Domett promptly resumed the administrative career he had never fully relinquished, for during his premiership his only additional portfolio had been that of Crown lands. So effectively did he administer affairs in this capacity that the post of secretary for Crown lands was changed from a political to a civil service position by the succeeding ministry and Domett took up the appointment in January 1864. During the next eight years he effected an administrative revolution. In mid 1864 he became land claims commissioner and then, in 1865, registrar general of land, thus centralising most of the general government's land concerns in his office. In June 1866 he also took up his seat in the Legislative Council, the combination of paid service and deliberative advice to the Crown not being seen as contradictory. By 1870 the general Crown Lands Office had been transformed into an efficient regulatory agency for overseeing the implementation of government land policies. In one administrative objective alone Domett was foiled: his office did not acquire responsibility for Maori lands, although he did succeed in having the administration of confiscated lands transferred to the general Crown Lands Office in 1869. The value of Domett's contribution to the efficient administration of the public estate was made apparent in 1870. The Disqualification Act to prevent any member of either the lower or the upper House from holding paid office in the service of the Crown specifically exempted Domett.
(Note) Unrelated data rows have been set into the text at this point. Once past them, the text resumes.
First-principles data

r²SCAN run on YLu3Cu4C4 (Pmm2) finished: calculated band-gap energy = 0.00 eV
LDA run on PbPdCl6 (R-3m) (remark: doubtful: it relaxed to a cell whose proportions differ from the given one's by over 8%; without LO-TO splitting) finished: ω_max(Γ) = 343 cm-1
r²SCAN run on Ga3Rh4Sc (R-3m) finished: elastic tensor component C33 = 328.3 GPa, elastic tensor component C44 = 74.92 GPa, Poisson's ratio (Voigt–Reuss–Hill average) = 0.319, aggregate compressional wave velocity V_P = 5.555 km s⁻¹, transverse sound velocity v_t of the polycrystalline aggregate = 2.863 km s⁻¹, Θ_D (elastic) = 394.6 K
HSE06+D3 run on C28H12F4N4O2S2 (P-1), at 1 GPa finished: calculated band-gap energy = 0.76 eV
LAK run on FeLiI4 (P2/m), non-spin-polarized finished: calculated band-gap energy = 0.00 eV
PET-OMat-S (machine-learned potential) run on Sn8NiCu (C222) finished: shear modulus (VRH average) = 17.35 GPa, VRH-averaged elastic modulus E = 45.87 GPa, Poisson's ratio (Voigt–Reuss–Hill average) = 0.322, aggregate compressional wave velocity V_P = 2.995 km s⁻¹, transverse sound velocity v_t of the polycrystalline aggregate = 1.534 km s⁻¹, Θ_D (elastic) = 177.0 K
PBEsol run on CuLa2Si2 (C2/m) finished: density ρ = 6.030 g cm⁻³, average nearest-neighbor distance = 2.678 angstrom, cell length a = 11.03 angstrom, b = 4.201 angstrom, unit-cell edge length c = 10.76 angstrom, lattice parameter β (conventional cell) = 118.6 degrees
r²SCAN run on AlB2-type TiB2, uniaxial strain ε = +1.2% along [11-20] finished: average transverse strain = -0.156 %
SOGGA run on LiNaBi2Te4 (Cmmm) finished: calculated band-gap energy = 0.00 eV
PBEsol run on CdNiC6N6 (Fm-3m) finished: Poisson's ratio (Voigt–Reuss–Hill average) = 0.393
WC run on TlY3Mg2 (P-3m1) finished: elastic tensor component C33 = 117.7 GPa, elastic tensor component C44 = 24.37 GPa, Poisson's ratio (Voigt–Reuss–Hill average) = 0.276, aggregate compressional wave velocity V_P = 4.043 km s⁻¹, transverse sound velocity v_t of the polycrystalline aggregate = 2.249 km s⁻¹, Θ_D (elastic) = 250.7 K
r²SCAN run on In3AgNiRh (Amm2), biaxially strained by +2% in the (001) plane finished: mean atomic volume = 17.4 Å³ per atom
r²SCAN run on Ga5As2Sb3 (R-3m) finished: DOS within ~0.2 eV of E_F = 0.483 states/eV per atom
RPA@r2SCAN run on D022 Al3Ta (I4/mmm) finished: enthalpy of formation = -0.36 eV per atom [measured: formation enthalpy = -95.3 kJ/mol (298 K, Knudsen effusion mass spectrometry)]
PET-OMat-S (machine-learned potential) run on AlW6Ta (R-3m) finished: mean atomic volume = 16.2 Å³ per atom
PBEsol run on W5Mo4 (C2/m), -3% (001) biaxial strain, out-of-plane dimension fixed finished: DOS within ~0.2 eV of E_F = 0.513 states/eV per atom, ΔE vs. the undeformed cell = 68.91 meV per atom, half-trace of the in-plane stress tensor (compression negative) = -25.14 GPa
HSE06 run on Bi3Sn2Au6Sb (Amm2), uniaxial strain ε = -1.6% along [001] finished: DOS within ~0.4 eV of E_F = 0.372 states/eV per atom, ΔE vs. the undeformed cell = 2.062 meV per atom, uniaxial normal stress (compression negative) = -1.651 GPa
PBEsol+DMFT run on Ga2Ni3IrCo2 (P-4m2), biaxially strained by -0.75% in the (001) plane finished: calculated band-gap energy = 0.00 eV
optB86b-vdW run on MgLa3O (Pmmm) finished: enthalpy of formation = -1.21 eV per atom
r2SCAN+rVV10 run on SnNbTeS2Se (Cm) finished: DOS within ~0.4 eV of E_F = 0.363 states/eV per atom
MACE-MPA-0 (machine-learned potential) run on Co4Cu3Al (Cm) finished: mean atomic volume = 11.6 Å³ per atom
PBEsol run on Al2ZnTa (P4/mmm) finished: DOS within ~0.2 eV of E_F = 0.451 states/eV per atom, Fermi-surface average of v_F = 5.886 10⁵ m/s, shear modulus (VRH average) = 79.29 GPa, VRH-averaged elastic modulus E = 199.5 GPa, energy per atom referenced to the I4/mmm structure = 23.12 meV per atom, Poisson's ratio (Voigt–Reuss–Hill average) = 0.258
r2SCAN+rVV10 run on CuSnCd2S4 (Imm2) finished: density ρ = 5.036 g cm⁻³, average nearest-neighbor distance = 2.434 angstrom, cell length a = 6.790 angstrom, b = 6.836 angstrom, unit-cell edge length c = 7.607 angstrom, mean bond length between the S site and its 4 nearest neighbours = 2.570 angstrom
HSE06+D3(BJ) run on C6H14P4O4Te2 (P-1) finished: CBM effective mass = 0.80 m₀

Although his 30 years of public service in New Zealand had given Domett little opportunity for sustained creative writing, he had never lost his literary inclinations. He made occasional contributions to the Nelson Examiner and worked consistently on the epic Ranolf and Amohia, which was published in London in 1872, with the subtitle A south-sea day-dream, shortly after his return to England. He produced a small volume of poetry in 1877 and a revised edition of Ranolf and Amohia, with an altered subtitle, A dream of two lives, in 1883. As a man of letters, however, his most significant contribution was his involvement, while still in New Zealand, in the establishment of the General Assembly Library. Both in the selection of the collection and in its organisation and classification, Domett laid the foundations for the successful development of that institution.

Alfred Domett's reputation has not been well served by twentieth century writers, who have focused on his premiership and prolix poetry. Contemporaries viewed him much more generously, applauding his intellectual calibre and readiness to contribute to the public weal: 'a man of that stamp is a great boon to a young colonial community'.